VY protesters stage 24-hour vigil
By ANDY ROSEN, Reformer Staff

Tuesday, March 28
BRATTLEBORO — They started to show up around noon, and by 1 p.m., a small group of people opposed to nuclear energy in the region had gathered outside of the Entergy Vermont Yankee headquarters.

Don’t call them protesters, though, because this was not a protest, said participants, some of whom held posters and signs. It was a free speech demonstration, they said.
Sunny Miller of Deerfield, Mass., said she initiated the gathering as a forum to discuss the threat of a nuclear accident. She expected to stay outside of the plant for 24 hours, until noon today.

Brattleboro Police came by the area after 3 p.m., but the demonstrators said they were ultimately allowed to stay, so long as they did not disrupt traffic.

According to Miller, the demonstration differed from a typical protest in that not designed to promote a particular point of view. Instead, it was an attempt to promote dialogue about the issues surrounding nuclear power.

“I believe that the most important thing we have to do is talk about this problem so we can solve it together,” she said.

The demonstration was staged just outside of the headquarters, on a grassy area by the side of Old Ferry Road. Miller said she believed that area was a public right of way and the group was free to gather there.

Though Miller acknowledged that such a demonstration could be held anywhere, she thought this was a fitting location, because it might encourage people, including employees and executives, to stop and talk.

Protesters have been gathering monthly at Entergy’s headquarters since last fall.

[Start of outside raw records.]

DFT results

Q: What does rev-vdW-DF2 give for SiCl on Si-terminated tetragonal MoSi2(112) with 14.5 preadsorbed O atoms per nm² (1.24 nm² of surface per periodic cell) (remark: the surface itself rearranges; the layer rearranges into a higher form than its reference, and a lower one may exist; the layer has a lower arrangement that the search missed; may include a further rebuilding of the surface)?
A: The q_Bader(ads) is 0.11 e, the adsorption-induced work function shift Δφ is -0.14 eV and the harmonic ν_max of the adsorbate is 483 cm⁻¹.

Q: What does rev-vdW-DF2 give for the band of the antisymmetric Mo-Cl stretch of Cl bonded to Mo (the lower in wavenumber of 2 such; one mode per cell) at the reacting site before the step O-MoCl4* + NH3 → O-MoCl3(NH2)* + HCl (earlier: MoCl5 binds at O-H and loses Cl as HCl) on α-cristobalite SiO2(101) with 4.9 single silanols per nm² (1.6 nm² cell)?
A: The average interatomic distance in the bonds that stretch is 2.298 Å.

Q: What does DFT (r2SCAN) give for a Zn atom (bonded to 5 O; 3.97 Å from the defect) at an O vacancy (charge 0; the missing O was bonded to 2 In and 1 Ga; nearest metals In at 1.7 Å, In at 2.1 Å, Ga at 2.4 Å, Ga at 3.1 Å and Ga at 3.4 Å) in a-InGaZnO4 (cooling rate 270 K/ps) (remark: not checked against measurements; a learned potential made the glass; the structure isn't a minimum in HSE06; with the core hole its sign may differ)?
A: The Zn 1s BE shift (initial state only) vs. mean Zn BE of the defect-free film is 0.37 eV and the Zn 1s binding energy shift without final-state effects, relative to the same atom in the absence of the defect is -0.04 eV.

Task: estimate the DFT (r2SCAN) result for a Ga atom (neighbours O at 1.85, 1.88 and 1.89 Å; nearest metal Zn at 2.91 Å; 1.8 Å from the defect) with the most spin in its sphere at an O vacancy (charge +1; the missing O was bonded to 2 Ga and 2 Zn; nearest metals Ga at 1.8 Å, Zn at 2.0 Å, Zn at 2.2 Å, Ga at 2.3 Å and Ga at 3.2 Å) in amorphous Ga-Zn oxide (Ga:Zn = 5:1) (remark: not checked against measurements; a learned potential made the glass; this method's Ga and In couplings were 30 to 70% too small in two measured radicals; the isotropic part lacks core polarization; this form is never the stable one in HSE06).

Most demonstrations have ended in arrests, but so far the state has dropped all charges against protesters.

She said she expected most people who showed up to be opponents of nuclear power, but she was hoping for some who support it to show up.

“I’d certainly welcome the dialogue,” said fellow demonstrator Bob McCormick of Leverett, Mass.

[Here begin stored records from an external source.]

{"formula": "the reaction NH2* → NH* + H* on Mo(321)", "xc": "harmonic transition-state theory on RPBE//rev-vdW-DF2", "log10 of the forward rate coefficient in s⁻¹ at 200 °C": 1.3, "log10 of the forward rate coefficient in s⁻¹ at 300 °C": 3.4, "log10 of the forward rate coefficient in s⁻¹ at 400 °C": 4.8, "log10 kb (s⁻¹ per site, unit coverages) at 300 °C": -0.1}
{"formula": "the reaction CHCHC* → CCHC* + H* on Ir(211)", "xc": "harmonic transition-state theory on rev-vdW-DF2", "remark": "this method missed its lab check on barriers", "log10 of the forward rate coefficient in s⁻¹ at 200 °C": 1.1, "log10 of the forward rate coefficient in s⁻¹ at 300 °C": 3.3, "log10 of the forward rate coefficient in s⁻¹ at 400 °C": 4.8, "log10 kb (s⁻¹ per site, unit coverages) at 300 °C": 5.1}
{"formula": "dissociation of BOC(CH3)(CHC(CH3)(O))* into acac* and B* on Rh(111)", "case": "acac: acetylacetonate", "xc": "harmonic transition-state theory on optB88-vdW//rev-vdW-DF2", "remark": "the same calculation in rev-vdW-DF2 missed its lab check on barriers; a much lower path may exist", "log10 of the forward rate coefficient in s⁻¹ at 200 °C": -3.4, "log10 of the forward rate coefficient in s⁻¹ at 300 °C": -0.5, "log10 of the forward rate coefficient in s⁻¹ at 400 °C": 1.5, "log10 kb (s⁻¹ per site, unit coverages) at 300 °C": 8.0}
{"formula": "CHOH_ads → COH_ads + H_ads on aluminum-terminated Al3Ti(110)", "xc": "harmonic transition-state theory on optB88-vdW//rev-vdW-DF2", "remark": "the same calculation in rev-vdW-DF2 missed its lab check on barriers", "log10 of the forward rate coefficient in s⁻¹ at 200 °C": 8.5, "log10 of the forward rate coefficient in s⁻¹ at 300 °C": 9.3, "log10 of the forward rate coefficient in s⁻¹ at 400 °C": 9.9, "log10 kb (s⁻¹ per site, unit coverages) at 300 °C": 9.9}
{"formula": "reaction Co(Cp)* → Co* + (Cp)* on Al/Co-terminated CoAl(110)", "xc": "harmonic transition-state theory on r2SCAN+rVV10//rev-vdW-DF2", "remark": "the same calculation in rev-vdW-DF2 missed its lab check on barriers; the energy of spin polarization is rev-vdW-DF2's; may be too high, as its change with spin is borrowed; a much lower path may exist; DFT didn't follow the whole path; the slab's lower magnetic state isn't used", "log10 of the forward rate coefficient in s⁻¹ at 200 °C": -2.6, "log10 of the forward rate coefficient in s⁻¹ at 300 °C": 0.0, "log10 of the forward rate coefficient in s⁻¹ at 400 °C": 1.8}
{"formula": "the reaction N2* → 2 N* on Mo/N-terminated β-Mo2N(001)", "xc": "harmonic transition-state theory on r2SCAN+rVV10//rev-vdW-DF2", "remark": "the same calculation in rev-vdW-DF2 missed its lab check on barriers; the barrier may be too low, as DFT didn't follow the whole path", "log10 of the forward rate coefficient in s⁻¹ at 200 °C": -2.0, "log10 of the forward rate coefficient in s⁻¹ at 300 °C": 0.7, "log10 of the forward rate coefficient in s⁻¹ at 400 °C": 2.6, "log10 kb (s⁻¹ per site, unit coverages) at 300 °C": -10.1, "log₁₀ of the surface reaction probability per collision from the gas phase at 300 °C": -3.1}
{"formula": "loss of one Cl atom from adsorbed SiCl3CH3 to the surface, forming SiCl2CH3* and Cl*, on Si-terminated MoSi2(112) in the tetragonal phase", "xc": "harmonic transition-state theory on optB88-vdW//rev-vdW-DF2", "remark": "the same calculation in rev-vdW-DF2 missed its lab check on barriers", "log10 of the forward rate coefficient in s⁻¹ at 200 °C": 4.2, "log10 of the forward rate coefficient in s⁻¹ at 300 °C": 5.6, "log10 of the forward rate coefficient in s⁻¹ at 400 °C": 6.6, "log10 kb (s⁻¹ per site, unit coverages) at 300 °C": -5.5, "log₁₀ of the surface reaction probability per collision from the gas phase at 300 °C": -6.1}
{"formula": "AlH3(ads) → AlH2(ads) + H(ads) on the Cu(111) surface", "xc": "harmonic transition-state theory on RPBE//rev-vdW-DF2", "log10 of the forward rate coefficient in s⁻¹ at 200 °C": 12.9, "log10 of the forward rate coefficient in s⁻¹ at 300 °C": 12.9, "log10 of the forward rate coefficient in s⁻¹ at 400 °C": 12.9, "log10 kb (s⁻¹ per site, unit coverages) at 300 °C": 12.0, "log₁₀ of the surface reaction probability per collision from the gas phase at 300 °C": 0.0}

Simulation summary

Cu2SnSeS2 in Cmc21 / the study of doping limits (r2SCAN+rVV10, against HSE06's band edges) / n-type doping limit below the conduction-band bottom: -0.13 eV / p-type doping limit above the valence-band top: -0.52 eV
BaCu2GeS4 in P3121 / the study of doping limits (r2SCAN+rVV10, against HSE06's band edges) / n-type doping limit below the conduction-band bottom: 1.05 eV / p-type doping limit above the valence-band top: 0.15 eV
Sr6ZrO8 in Fm-3m / the study of doping limits (r2SCAN, against HSE06's band edges) / n-type doping limit below the conduction-band bottom: -0.05 eV / p-type doping limit above the valence-band top: 1.63 eV / lower doping limit: -0.05 eV
MgGa2SiN4 in I-42m / the study of doping limits (r2SCAN, against HSE06's band edges) / n-type doping limit below the conduction-band bottom: 0.395 eV / p-type doping limit above the valence-band top: 1.71 eV
Cs2Cu2TiSe4 in P42/mcm / the study of doping limits (r2SCAN+rVV10, against HSE06's band edges) / n-type doping limit below the conduction-band bottom: 0.32 eV / p-type doping limit above the valence-band top: 0.06 eV / lower doping limit: 0.06 eV
SnGe2O6 in C2/c / the study of doping limits (r2SCAN, against HSE06's band edges) / n-type doping limit below the conduction-band bottom: -1.04 eV
rhombohedral aluminium carbide in R-3m / the study of doping limits (r2SCAN+rVV10, against HSE06's band edges) / n-type doping limit below the conduction-band bottom: -0.18 eV / p-type doping limit above the valence-band top: 0.08 eV / higher doping limit: 0.08 eV
Mg2CdZnSe4 in I-42m / the study of doping limits (r2SCAN+rVV10, against HSE06's band edges) / n-type doping limit below the conduction-band bottom: -0.26 eV / p-type doping limit above the valence-band top: 0.11 eV
chalcopyrite magnesium silicon arsenide / the study of doping limits (r2SCAN+rVV10, against HSE06's band edges) / n-type doping limit below the conduction-band bottom: 0.04 eV / p-type doping limit above the valence-band top: 0.04 eV / higher doping limit: 0.04 eV
Pb2HfTiO6 in I4mm / the study of doping limits (r2SCAN, against HSE06's band edges) / n-type doping limit below the conduction-band bottom: 1.04 eV
ScAlCO in P63mc / the study of doping limits (r2SCAN+rVV10, against HSE06's band edges) / n-type doping limit below the conduction-band bottom: -0.58 eV / p-type doping limit above the valence-band top: 0.34 eV / lower doping limit: -0.58 eV
TiW2O8 in P2/c / the study of doping limits (r2SCAN, against HSE06's band edges) / n-type doping limit below the conduction-band bottom: 0.39 eV
Cu2BeSiTe4 in I-42m / the study of doping limits (r2SCAN+rVV10, against HSE06's band edges) / n-type doping limit below the conduction-band bottom: 0.71 eV / p-type doping limit above the valence-band top: -0.24 eV
ordered CdSe0.75S0.25 in Pmn21 / the study of doping limits (r2SCAN, against HSE06's band edges) / n-type doping limit below the conduction-band bottom: -0.955 eV
CdIn4Sb4S in R3m / the study of doping limits (r2SCAN+rVV10, against HSE06's band edges) / n-type doping limit below the conduction-band bottom: -0.17 eV / p-type doping limit above the valence-band top: -0.32 eV / lower doping limit: -0.32 eV
CuAlTeS in Cc / the study of doping limits (r2SCAN, against HSE06's band edges) / n-type doping limit below the conduction-band bottom: 1.35 eV / p-type doping limit above the valence-band top: -0.05 eV
SrGeSe2 in P21/c / the study of doping limits (r2SCAN, against HSE06's band edges) / n-type doping limit below the conduction-band bottom: 0.68 eV
Cu2MgSnTe4 in I-42m / the study of doping limits (r2SCAN, against HSE06's band edges) / n-type doping limit below the conduction-band bottom: 0.40 eV / p-type doping limit above the valence-band top: 0.05 eV
SrCaSn in Pnma / the study of doping limits (r2SCAN+rVV10, against HSE06's band edges) / n-type doping limit below the conduction-band bottom: -0.781 eV / p-type doping limit above the valence-band top: -0.68 eV
SrBe2N2 in I4/mcm / the study of doping limits (r2SCAN, against HSE06's band edges) / n-type doping limit below the conduction-band bottom: -0.93 eV / p-type doping limit above the valence-band top: 0.41 eV / lower doping limit: -0.93 eV
wurtz-stannite Ag2CdSiS4 / the study of doping limits (r2SCAN+rVV10, against HSE06's band edges) / n-type doping limit below the conduction-band bottom: 0.99 eV / p-type doping limit above the valence-band top: 0.17 eV / higher doping limit: 0.99 eV
BaPb2O2Te in P21/m / the study of doping limits (r2SCAN+rVV10, against HSE06's band edges) / n-type doping limit below the conduction-band bottom: -0.02 eV / p-type doping limit above the valence-band top: 0.01 eV
rutile stannic oxide in P42/mnm / the study of doping limits (r2SCAN, against HSE06's band edges) / n-type doping limit below the conduction-band bottom: -2.52 eV / p-type doping limit above the valence-band top: 0.58 eV
Cu2GeSeS2 in Cmc21 / the study of doping limits (r2SCAN, against HSE06's band edges) / n-type doping limit below the conduction-band bottom: 0.33 eV / p-type doping limit above the valence-band top: -0.37 eV / lower doping limit: -0.37 eV
β-strontium carbodiimide / the study of doping limits (r2SCAN, against HSE06's band edges) / n-type doping limit below the conduction-band bottom: -0.56 eV / p-type doping limit above the valence-band top: 1.24 eV
LaBiOSe2 in P4/nmm / the study of doping limits (r2SCAN+rVV10, against HSE06's band edges) / n-type doping limit below the conduction-band bottom: -0.39 eV / p-type doping limit above the valence-band top: 0.17 eV
Ba2CaMoO6 in Fm-3m / the study of doping limits (r2SCAN, against HSE06's band edges) / n-type doping limit below the conduction-band bottom: -0.85 eV
Ca2LaTaO6 in Pc / the study of doping limits (r2SCAN, against HSE06's band edges) / n-type doping limit below the conduction-band bottom: 1.37 eV / p-type doping limit above the valence-band top: 2.20 eV / lower doping limit: 1.37 eV
K2HgO2 in I4/mmm / the study of doping limits (r2SCAN, against HSE06's band edges) / n-type doping limit below the conduction-band bottom: -0.56 eV
β-zinc diphosphide / the study of doping limits (r2SCAN, against HSE06's band edges) / n-type doping limit below the conduction-band bottom: -0.46 eV / p-type doping limit above the valence-band top: -0.89 eV
CuZn2AlSe4 in I-42m / the study of doping limits (r2SCAN, against HSE06's band edges) / n-type doping limit below the conduction-band bottom: 0.87 eV / p-type doping limit above the valence-band top: 0.30 eV / lower doping limit: 0.30 eV
Sb2OSe2 in C2/m / the study of doping limits (r2SCAN+rVV10, against HSE06's band edges) / n-type doping limit below the conduction-band bottom: -0.05 eV / p-type doping limit above the valence-band top: 0.61 eV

Miller said she wanted to talk to Entergy spokesman Rob Williams, and give him the opportunity to put her mind at ease. “If I’m wrong about this history of problems,” Miller said, “I’d like to know about it.”

Later in the day, she said she was not able to make contact with Williams, and hadn’t spoken with him.

Williams said he would not comment about whether or not he’d speak with protesters.

Those who attended said they’d like to see an independent safety assessment of Vermont Yankee, which might bring up previously unknown issues.

They also opposed the ongoing 20 percent uprate at the plant, saying it is dangerous and its effects are unknown.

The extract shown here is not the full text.